Work instructions
Copy out each line from the material where the word "plane" is found.

Provided entries

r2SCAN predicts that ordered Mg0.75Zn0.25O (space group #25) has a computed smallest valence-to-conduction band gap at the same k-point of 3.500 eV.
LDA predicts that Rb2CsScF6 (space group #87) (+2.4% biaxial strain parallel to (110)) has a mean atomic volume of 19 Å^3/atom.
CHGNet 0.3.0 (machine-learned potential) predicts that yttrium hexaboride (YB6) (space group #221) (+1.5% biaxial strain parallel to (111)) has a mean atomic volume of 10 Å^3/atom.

---

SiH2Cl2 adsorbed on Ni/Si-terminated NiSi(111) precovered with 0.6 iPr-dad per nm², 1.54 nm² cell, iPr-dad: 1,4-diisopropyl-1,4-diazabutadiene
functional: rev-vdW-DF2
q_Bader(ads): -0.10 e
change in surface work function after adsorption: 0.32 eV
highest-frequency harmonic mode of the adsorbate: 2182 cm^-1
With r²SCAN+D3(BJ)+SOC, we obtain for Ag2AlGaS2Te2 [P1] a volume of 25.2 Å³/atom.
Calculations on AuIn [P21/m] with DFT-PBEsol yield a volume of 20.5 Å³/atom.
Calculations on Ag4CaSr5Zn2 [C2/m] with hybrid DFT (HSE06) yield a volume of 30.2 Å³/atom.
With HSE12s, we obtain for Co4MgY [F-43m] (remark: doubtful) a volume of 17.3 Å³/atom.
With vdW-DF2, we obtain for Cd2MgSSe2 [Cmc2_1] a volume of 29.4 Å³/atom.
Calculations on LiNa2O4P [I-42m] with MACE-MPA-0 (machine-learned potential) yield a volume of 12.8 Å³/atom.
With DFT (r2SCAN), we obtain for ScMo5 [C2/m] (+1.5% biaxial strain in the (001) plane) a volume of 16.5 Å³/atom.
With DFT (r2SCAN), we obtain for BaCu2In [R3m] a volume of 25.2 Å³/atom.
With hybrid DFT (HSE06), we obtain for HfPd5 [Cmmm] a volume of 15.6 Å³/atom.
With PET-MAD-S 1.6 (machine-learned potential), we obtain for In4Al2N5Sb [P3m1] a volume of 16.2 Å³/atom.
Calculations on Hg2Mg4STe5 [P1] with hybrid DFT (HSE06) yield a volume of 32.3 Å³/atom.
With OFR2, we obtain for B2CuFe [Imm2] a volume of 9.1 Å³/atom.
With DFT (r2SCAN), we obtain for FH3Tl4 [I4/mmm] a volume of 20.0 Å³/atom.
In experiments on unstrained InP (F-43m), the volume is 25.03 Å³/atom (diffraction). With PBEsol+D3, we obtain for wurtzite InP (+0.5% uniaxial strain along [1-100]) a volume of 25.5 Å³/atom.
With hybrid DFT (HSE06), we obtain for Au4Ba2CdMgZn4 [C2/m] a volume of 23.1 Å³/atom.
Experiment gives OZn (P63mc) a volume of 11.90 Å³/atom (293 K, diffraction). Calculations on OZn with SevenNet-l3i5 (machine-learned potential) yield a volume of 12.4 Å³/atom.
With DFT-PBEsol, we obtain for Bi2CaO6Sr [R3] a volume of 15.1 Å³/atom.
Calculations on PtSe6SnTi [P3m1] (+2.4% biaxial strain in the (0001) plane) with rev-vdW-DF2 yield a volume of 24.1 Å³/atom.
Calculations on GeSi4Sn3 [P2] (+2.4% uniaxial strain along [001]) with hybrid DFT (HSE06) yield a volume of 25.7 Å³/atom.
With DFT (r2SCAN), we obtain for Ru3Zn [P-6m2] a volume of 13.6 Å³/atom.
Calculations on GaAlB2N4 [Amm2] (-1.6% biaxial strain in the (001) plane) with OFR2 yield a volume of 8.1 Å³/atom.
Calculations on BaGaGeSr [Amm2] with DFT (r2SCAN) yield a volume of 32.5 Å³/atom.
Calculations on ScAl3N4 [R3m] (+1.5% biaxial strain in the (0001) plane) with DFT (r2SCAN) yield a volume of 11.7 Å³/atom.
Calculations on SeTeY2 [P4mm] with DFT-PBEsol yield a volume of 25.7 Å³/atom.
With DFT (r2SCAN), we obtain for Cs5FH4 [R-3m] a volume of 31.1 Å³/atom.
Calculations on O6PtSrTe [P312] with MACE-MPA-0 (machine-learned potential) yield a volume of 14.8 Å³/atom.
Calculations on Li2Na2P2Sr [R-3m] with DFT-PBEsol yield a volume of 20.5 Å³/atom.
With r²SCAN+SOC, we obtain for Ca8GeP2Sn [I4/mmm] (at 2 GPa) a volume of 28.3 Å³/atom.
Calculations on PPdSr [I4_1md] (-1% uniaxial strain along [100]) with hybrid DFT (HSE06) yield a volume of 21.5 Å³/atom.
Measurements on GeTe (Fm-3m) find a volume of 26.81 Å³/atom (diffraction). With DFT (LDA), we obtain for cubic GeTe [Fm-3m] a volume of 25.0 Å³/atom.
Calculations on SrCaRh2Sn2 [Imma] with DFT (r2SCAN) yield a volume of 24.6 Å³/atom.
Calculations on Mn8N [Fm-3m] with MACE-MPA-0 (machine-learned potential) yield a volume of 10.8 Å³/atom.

--

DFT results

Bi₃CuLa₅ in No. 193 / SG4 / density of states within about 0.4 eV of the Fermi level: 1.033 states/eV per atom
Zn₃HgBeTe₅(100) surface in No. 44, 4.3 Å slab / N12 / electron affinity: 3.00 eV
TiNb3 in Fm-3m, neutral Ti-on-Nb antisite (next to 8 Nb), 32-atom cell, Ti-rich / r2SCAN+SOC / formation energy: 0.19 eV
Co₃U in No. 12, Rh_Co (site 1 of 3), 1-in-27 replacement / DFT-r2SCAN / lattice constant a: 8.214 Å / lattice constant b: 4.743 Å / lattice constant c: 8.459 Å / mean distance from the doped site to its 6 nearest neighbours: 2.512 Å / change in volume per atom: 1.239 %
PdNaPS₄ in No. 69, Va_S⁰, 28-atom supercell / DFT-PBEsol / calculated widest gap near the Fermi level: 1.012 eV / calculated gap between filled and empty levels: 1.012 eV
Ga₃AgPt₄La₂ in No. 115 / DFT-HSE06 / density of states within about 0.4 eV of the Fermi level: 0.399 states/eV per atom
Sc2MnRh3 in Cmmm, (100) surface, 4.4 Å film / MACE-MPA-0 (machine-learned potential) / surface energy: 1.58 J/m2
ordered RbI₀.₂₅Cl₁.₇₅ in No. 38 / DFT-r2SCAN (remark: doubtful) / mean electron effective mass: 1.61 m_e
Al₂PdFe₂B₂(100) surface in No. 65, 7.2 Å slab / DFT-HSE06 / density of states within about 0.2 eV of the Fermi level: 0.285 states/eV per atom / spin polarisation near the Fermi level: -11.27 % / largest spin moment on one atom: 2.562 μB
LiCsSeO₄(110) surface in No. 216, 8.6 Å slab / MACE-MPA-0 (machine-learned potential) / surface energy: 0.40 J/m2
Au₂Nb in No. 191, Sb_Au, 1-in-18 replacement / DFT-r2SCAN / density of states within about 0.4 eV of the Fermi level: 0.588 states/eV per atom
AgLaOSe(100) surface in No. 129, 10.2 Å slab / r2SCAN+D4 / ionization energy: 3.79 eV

Response to the exercise
With DFT (r2SCAN), we obtain for ScMo5 [C2/m] (+1.5% biaxial strain in the (001) plane) a volume of 16.5 Å³/atom.
Calculations on PtSe6SnTi [P3m1] (+2.4% biaxial strain in the (0001) plane) with rev-vdW-DF2 yield a volume of 24.1 Å³/atom.
Calculations on GaAlB2N4 [Amm2] (-1.6% biaxial strain in the (001) plane) with OFR2 yield a volume of 8.1 Å³/atom.
Calculations on ScAl3N4 [R3m] (+1.5% biaxial strain in the (0001) plane) with DFT (r2SCAN) yield a volume of 11.7 Å³/atom.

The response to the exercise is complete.